In the entries below, find the line with "14.2 A^3/atom |" and print exactly every line from there up to and including the line with "modulus 237 GPa |", with no other lines.
*** Opening of Data under study ***
{"formula": "hexagonal tantalum monoarsenide", "sg": "P-6m2", "case": "+3% biaxial strain parallel to (0001)", "xc": "PBE", "strain along the (0001) plane normal [%]": -2.263}
{"formula": "tetragonal La2RuAlO6", "sg": "P4/mmm", "case": "P = 3 GPa", "xc": "PBE", "remark": "doubtful", "maximum site-projected spin moment [Bohr magnetons]": 0.301}
{"formula": "tetragonal PbAl2ZrSe6", "sg": "I-42m", "case": "lattice fixed to that of BaAl2ZrSe6", "xc": "PBE", "mean nearest-neighbor separation [Å]": 2.656, "average nearest-neighbor distance at the 12-coordinate Pb site [Å]": 3.543}
{"formula": "orthorhombic Pt2GeSi", "sg": "Pmma", "case": "+3% biaxial strain parallel to (001)", "xc": "PET-OMat-S (machine-learned potential)", "cell volume per atom [Å³/atom]": 16.4}
{"formula": "chalcopyrite magnesium silicon diphosphide", "sg": "I-42d", "xc": "PBE", "lowest optical phonon frequency at Γ (imaginary shown as negative) [cm-1]": 122.3}
{"formula": "zincblende vanadium(III) nitride", "sg": "F-43m", "experimental value": "VN (face-centred cubic, Fm-3m): density = 6.13 g/cm³", "xc": "PBE", "remark": "not the ground state", "crystal density [g/cm3]": 4.904, "mean nearest-neighbor separation [Å]": 1.926, "a-axis lattice constant [Å]": 4.447, "min. NN distance for V [Å]": 1.926}
{"formula": "rhombohedral boric oxide", "sg": "R-3c", "case": "+3% biaxial strain parallel to (0001)", "experimental value": "unstrained B2O3 (amorphous): optical gap = 7.2 eV (UV absorption edge)", "xc": "PBE0@PBE", "calculated band-gap energy [eV]": 7.06}
{"formula": "orthorhombic W3Ag", "sg": "Cmmm", "xc": "EAM (force field)", "cell volume per atom [Å³/atom]": 16.6}
{"formula": "trigonal CdHgZn2S4", "sg": "P3m1", "xc": "PBE+D3", "hole effective mass mh* harmonically averaged over directions [m0]": 0.355}
{"formula": "tetragonal Cd5S4Se", "sg": "I4/mmm", "xc": "LDA", "cell volume per atom [Å³/atom]": 19.7}
{"formula": "cubic barium titanium oxide", "case": "+2.4% biaxial strain parallel to (111)", "xc": "PBE", "strain energy per atom [meV per atom]": 15.55, "average in-plane normal stress (+ tensile, − compressive) [GPa]": 7.952}
{"formula": "trigonal Li3LaPAs", "sg": "P3m1", "xc": "PBE", "remark": "without LO-TO splitting", "highest optical phonon frequency at Γ [cm-1]": 423}
{"formula": "ZrSnO4", "sg": "P-4m2", "xc": "SevenNet-l3i5 (machine-learned potential)", "cell volume per atom [Å³/atom]": 11.9}
{"formula": "gallium monoselenide", "case": "two-dimensional crystal", "xc": "PBE+D3", "EA [eV]": 3.92}
{"formula": "Pd5CuSn6", "sg": "P-3m1", "xc": "PBEsol", "remark": "without LO-TO splitting", "highest optical phonon frequency at Γ [cm-1]": 217}
{"formula": "trigonal rubidium hexafluoroplatinate(IV)", "sg": "P-3m1", "case": "+0.75% [11-20]/[1-100] shear strain", "xc": "r2SCAN", "strain energy per atom [meV per atom]": 0.051, "τ [GPa]": 0.131}
{"formula": "rhombohedral CdZnO2", "sg": "R3m", "xc": "MACE-MPA-0 (machine-learned potential)", "cell volume per atom [Å³/atom]": 14.6}
{"formula": "B4N3Sb", "sg": "C2/m", "xc": "r2SCAN+SOC", "calculated band-gap energy [eV]": 0.00}
{"formula": "monoclinic WMoSe2Te2", "sg": "Cm", "case": "under uniaxial strain of -2.4% in the [010] direction", "xc": "rev-vdW-DF2", "electron effective mass m* [m0]": 0.48}
{"formula": "alpha-trisilicon tetranitride", "experimental value": "optical gap = 5.6 eV (powder, diffuse reflectance edge)", "xc": "HSE06+D4", "calculated band-gap energy [eV]": 6.11}
{"formula": "monoclinic BaCaTi2O6", "sg": "Pm", "xc": "MACE-MPA-0 (machine-learned potential)", "cell volume per atom [Å³/atom]": 12.7}
{"formula": "orthorhombic BaCaSn2O6", "sg": "Imm2", "xc": "PBEsol", "enthalpy of formation [eV/atom]": -2.30}
{"formula": "Sn2STe", "sg": "P4/mmm", "xc": "r2SCAN", "crystal density [g/cm3]": 5.732, "mean nearest-neighbor separation [Å]": 3.063, "a-axis lattice constant [Å]": 4.331, "length of lattice vector c [Å]": 6.132, "average nearest-neighbor distance at the 6-coordinate Sn site [Å]": 3.064}
{"formula": "antimony(III) sulfide", "case": "two-dimensional crystal", "xc": "PBEsol", "mean nearest-neighbor separation [Å]": 2.692, "thickness between the outermost atoms [Å]": 6.469, "a-axis lattice constant [Å]": 3.855, "average distance from the S site to its first coordination shell [Å]": 2.755}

| Compound | Symmetry | Case | experimental value | Functional | Remark | Result |
|---|---|---|---|---|---|---|
| Mg3MoN4 (magnesium molybdenum nitride) | Pmn21, No. 31 | - | - | r2SCAN+rVV10 | - | bulk elastic modulus 130 GPa |
| Ba3Ti2O7 | I4/mmm | - | - | r2SCANh | - | volume per atom 14.2 A^3/atom |
| Sc3SiSe2 | C2/c, No. 15 | - | - | r2SCAN | - | r2SCAN resistivity of a square wire of width 8 nm at 300 K, including any spin-orbit correction 45.7 μΩ-cm; r2SCAN Drude scattering time τ of electrons at 300 K, including any SOC correction 17.1 fs; phonon-limited resistivity at 77 K from the Ziman formula (r2SCAN, including any spin-orbit correction) 2.25 μΩ-cm; unscreened free-carrier plasma energy (r2SCAN meta-GGA, any SOC correction included) 3.76 eV; (1/ρ)(dρ/dT) of the phonon-limited resistivity at 300 K in r2SCAN with any SOC correction 0.386 % per K; resistivity along the most resistive direction divided by that along the least resistive (r²SCAN, any spin-orbit correction included) 1.25 |
| KNbCl6 (potassium niobium chloride) | F-43m, No. 216 | - | - | HSE06 | - | computed Eg (direct) 3.16 eV |
| Y2Pd2Al intermetallic | Immm, No. 71 | - | - | r2SCAN | - | 300 K resistivity of 8-nm-wide square nanowires calculated with the r²SCAN functional 23.6 μΩ-cm |
| MgBON | Pca21, No. 29 | - | - | HSE06 | - | magnetization M 0.00 μB/atom |
| AuCu3-type ScIn3 | - | - | - | r2SCAN | - | electrical resistivity due to phonon scattering at 300 K in the direction of highest conductivity (r²SCAN plus any spin-orbit coupling correction) 15.14 μΩ-cm |
| Ni2V4O9 (nickel vanadium oxide) | Cc, No. 9 | - | - | HSE06 | - | volume per atom 9.8 A^3/atom |
| Nb2MoB2 | P4/mbm | - | - | r2SCAN | - | shear modulus of elasticity 197 GPa; elastic modulus (E) 477 GPa |
| Rh2TiSi | I4/mmm | - | - | r2SCAN | - | bulk elastic modulus 237 GPa |
| Sc3CuAl3Si2 (scandium copper aluminum silicide) | P-62m, No. 189 | - | - | r2SCAN | - | r2SCAN resistivity of a square wire of width 8 nm at 300 K, including any spin-orbit correction 39.0 μΩ-cm; r2SCAN Drude scattering time τ of electrons at 300 K, including any SOC correction 12.7 fs; phonon-limited resistivity at 77 K from the Ziman formula (r2SCAN, including any spin-orbit correction) 2.83 μΩ-cm; unscreened free-carrier plasma energy (r2SCAN meta-GGA, any SOC correction included) 3.61 eV; temperature coefficient of the phonon-limited resistivity at 300 K 0.400 % per K; resistivity along the most resistive direction divided by that along the least resistive (r²SCAN, any spin-orbit correction included) 2.06 |
| Ca3In2Si3O12 | Ia-3d | - | refractive index 1.775 (at 589 nm) | r2SCANh, of the electrons alone, at long wavelengths | - | optical birefringence 0.000; optical refractive index 1.769 |
| K2AuSb | Cmcm | - | - | HSE06 | - | computed Eg (direct) 1.59 eV |
| YZr2Ru3 intermetallic | P4/mmm, No. 123 | - | - | r2SCAN | - | λ × mean-squared phonon energy from r2SCAN (SOC correction included, if any) 42 meV²; ω_log (r2SCAN, with any SOC correction) 17.3 meV |
| V3Te (vanadium telluride) | Pm-3n, No. 223 | - | - | r2SCAN | - | ratio of the second-largest to the largest principal plasma energy 1; integrated solar absorptance A_sol of an optically flat surface 37 %; luminous transmittance in daylight (200 nm film) 0.00 %; −ε1/ε2 at 555 nm 0.17; reflectance R at λ = 555 nm 64 %; polarised reflectance contrast ΔR at 555 nm 0 points |
| Sc2CoCuSn2 intermetallic | Pmc21, No. 26 | (112) face, ISPIN = 1 | - | PBEsol | - | surface formation energy 1.31 J m⁻² |
| In2GaAs3 | I-4m2 | - | - | Boltzmann equation in r2SCAN+rVV10 | - | off-diagonal share of the lattice thermal conductivity at 300 K from r2SCAN Boltzmann transport 0.54 %; maximum-to-minimum directional phonon thermal conductivity ratio at 300 K from vdW-corrected r²SCAN 1.34; lowest directional κL at 300 K (r2SCAN+vdW) 13.85 W m⁻¹ K⁻¹; mean phonon Γ/ω (r2SCAN+vdW, 300 K) 0.9 %; direction-averaged lattice contribution to the thermal conductivity at 300 K from Boltzmann transport theory at the r2SCAN level 17.00 W m⁻¹ K⁻¹ |
| CuHgMn2O6 (copper mercury manganese oxide) | P-1, No. 2 | - | - | r2SCAN+U | - | lowest optical phonon frequency ω_opt(Γ) 52 cm-1 |
| Li2Ti2O5 (lithium titanium oxide) | Ccc2, No. 37 | - | - | HSE06 | - | magnetization M 0.00 μB/atom |
| Y3Sb5O12 | I-43m | - | - | HSE06 | - | computed Eg (direct) 4.31 eV; bandgap calculated with spin–orbit coupling (SOC) 4.28 eV; density 5.66 g/cc; energy above the lowest-energy combination of other phases -38 meV/atom |
| CoPd2Te2 (cobalt palladium telluride) | Ibam, No. 72 | - | - | r2SCAN+rVV10 | - | magnetization M 0.00 μB/atom |
| SrLaGaO4 (strontium lanthanum gallium oxide) | Cmcm, No. 63 | - | - | HSE06 | - | E_form -2.80 eV/atom |
| Ca3MgSi2O8 | Pmc21, No. 26 | - | Ca3MgSi2O8 (merwinite, P21/c): formation enthalpy -4567.7 kJ/mol, or -3.3815 eV/atom (298 K) | r2SCAN+U | - | E_form -3.30 eV/atom |
| Al2GeTe | I-42d, No. 122 | - | - | r2SCAN+rVV10 | - | density 3.98 g/cc; energy above the lowest-energy combination of other phases -1 meV/atom; cohesive energy Ec 3.76 eV/atom |
| InGeTe3 | P-31m | bands: hse06, direction: fastest, kelvin: 300, field: 100, length: 50, height: 0.6 | - | ensemble Monte Carlo (on r2SCAN's valleys corrected by HSE06, with an input set by hand) | with an input chosen by hand | peak electron drift velocity 0.495 10⁷ cm/s; applied field needed to bring electrons to 90% of their highest drift velocity 32 kV/cm; electric field at peak electron drift velocity 47 kV/cm; percentage fall in electron velocity from its maximum on doubling the field 21 %; electron drift velocity vd at E = 100 kV/cm 0.37 10⁷ cm/s; average energy per electron in an electric field of 100 kV/cm 0.533 eV |
| MgBeSe2 (magnesium beryllium selenide) | I-42d, No. 122 | - | - | AMSET without the carriers' screening of phonons (r2SCAN's bands fitted to HSE06's, with spin-orbit coupling) | - | electron mobility at 900 K (AMSET) 22 cm2/V·s; maximum n-type power factor at 900 K (AMSET) 10.2 μW/(cm K²); AMSET-predicted Seebeck coefficient α at 900 K for 10¹⁹ cm⁻³ electron doping -325 μV/K; peak dimensionless figure of merit for electron carriers at 900 K with an assumed phonon thermal conductivity κph 0.40; μe (AMSET, 900 K, second-best axis) 23 cm2/V·s; polar optical phonon scattering rate of electrons in the pure crystal at 900 K 194.1 per ps |
| CaBeTe2 (calcium beryllium telluride) | I-42d, No. 122 | - | - | r2SCAN | - | density 4.37 g/cc; energy above the lowest-energy combination of other phases 196 meV/atom; cohesive energy Ec 3.60 eV/atom |
| Nb3Mo3AlSn intermetallic | R3, No. 146 | (12-32) face | - | r2SCAN+rVV10 | - | surface formation energy 2.76 J m⁻² |
| wurtzite InP | P63mc, No. 186 | - | - | r2SCAN with independent particles and HSE06's gap, where absorption reaches 1 per μm | - | E(α = 1 μm⁻¹) 1.75 eV |
| Li4(OH)3Cl | P21/m, No. 11 | - | - | the Bethe-Salpeter equation for an X-ray absorption spectrum (on r2SCAN's bands) | - | Bethe–Salpeter O 1s photoabsorption cross section at the lowest-energy peak 1.41 Mb |
| Zr5GeSb3 | P63/mcm, No. 193 | - | - | G₀W₀@r2SCAN | - | G0W0 quasiparticle lifetime of electrons 2 eV above the Fermi level 7.6 fs; G0W0 electron inelastic mean free path at 2 eV 2.1 nm; G0W0 electron inelastic mean free path at 5 eV 0.4 nm; G0W0 hole lifetime at 2 eV 8.4 fs; G0W0 hole inelastic mean free path at 2 eV 1.8 nm |
| Li3P | P63/mmc | - | - | r2SCAN's bands fitted to HSE06's (with spin-orbit coupling) | - | Eg of the adopted band structure in HSE06 with spin-orbit interaction 1.10 eV |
*** Close of Data under study ***
● **Result**:
| Ba3Ti2O7 | I4/mmm | - | - | r2SCANh | - | volume per atom 14.2 A^3/atom |
| Sc3SiSe2 | C2/c, No. 15 | - | - | r2SCAN | - | r2SCAN resistivity of a square wire of width 8 nm at 300 K, including any spin-orbit correction 45.7 μΩ-cm; r2SCAN Drude scattering time τ of electrons at 300 K, including any SOC correction 17.1 fs; phonon-limited resistivity at 77 K from the Ziman formula (r2SCAN, including any spin-orbit correction) 2.25 μΩ-cm; unscreened free-carrier plasma energy (r2SCAN meta-GGA, any SOC correction included) 3.76 eV; (1/ρ)(dρ/dT) of the phonon-limited resistivity at 300 K in r2SCAN with any SOC correction 0.386 % per K; resistivity along the most resistive direction divided by that along the least resistive (r²SCAN, any spin-orbit correction included) 1.25 |
| KNbCl6 (potassium niobium chloride) | F-43m, No. 216 | - | - | HSE06 | - | computed Eg (direct) 3.16 eV |
| Y2Pd2Al intermetallic | Immm, No. 71 | - | - | r2SCAN | - | 300 K resistivity of 8-nm-wide square nanowires calculated with the r²SCAN functional 23.6 μΩ-cm |
| MgBON | Pca21, No. 29 | - | - | HSE06 | - | magnetization M 0.00 μB/atom |
| AuCu3-type ScIn3 | - | - | - | r2SCAN | - | electrical resistivity due to phonon scattering at 300 K in the direction of highest conductivity (r²SCAN plus any spin-orbit coupling correction) 15.14 μΩ-cm |
| Ni2V4O9 (nickel vanadium oxide) | Cc, No. 9 | - | - | HSE06 | - | volume per atom 9.8 A^3/atom |
| Nb2MoB2 | P4/mbm | - | - | r2SCAN | - | shear modulus of elasticity 197 GPa; elastic modulus (E) 477 GPa |
| Rh2TiSi | I4/mmm | - | - | r2SCAN | - | bulk elastic modulus 237 GPa |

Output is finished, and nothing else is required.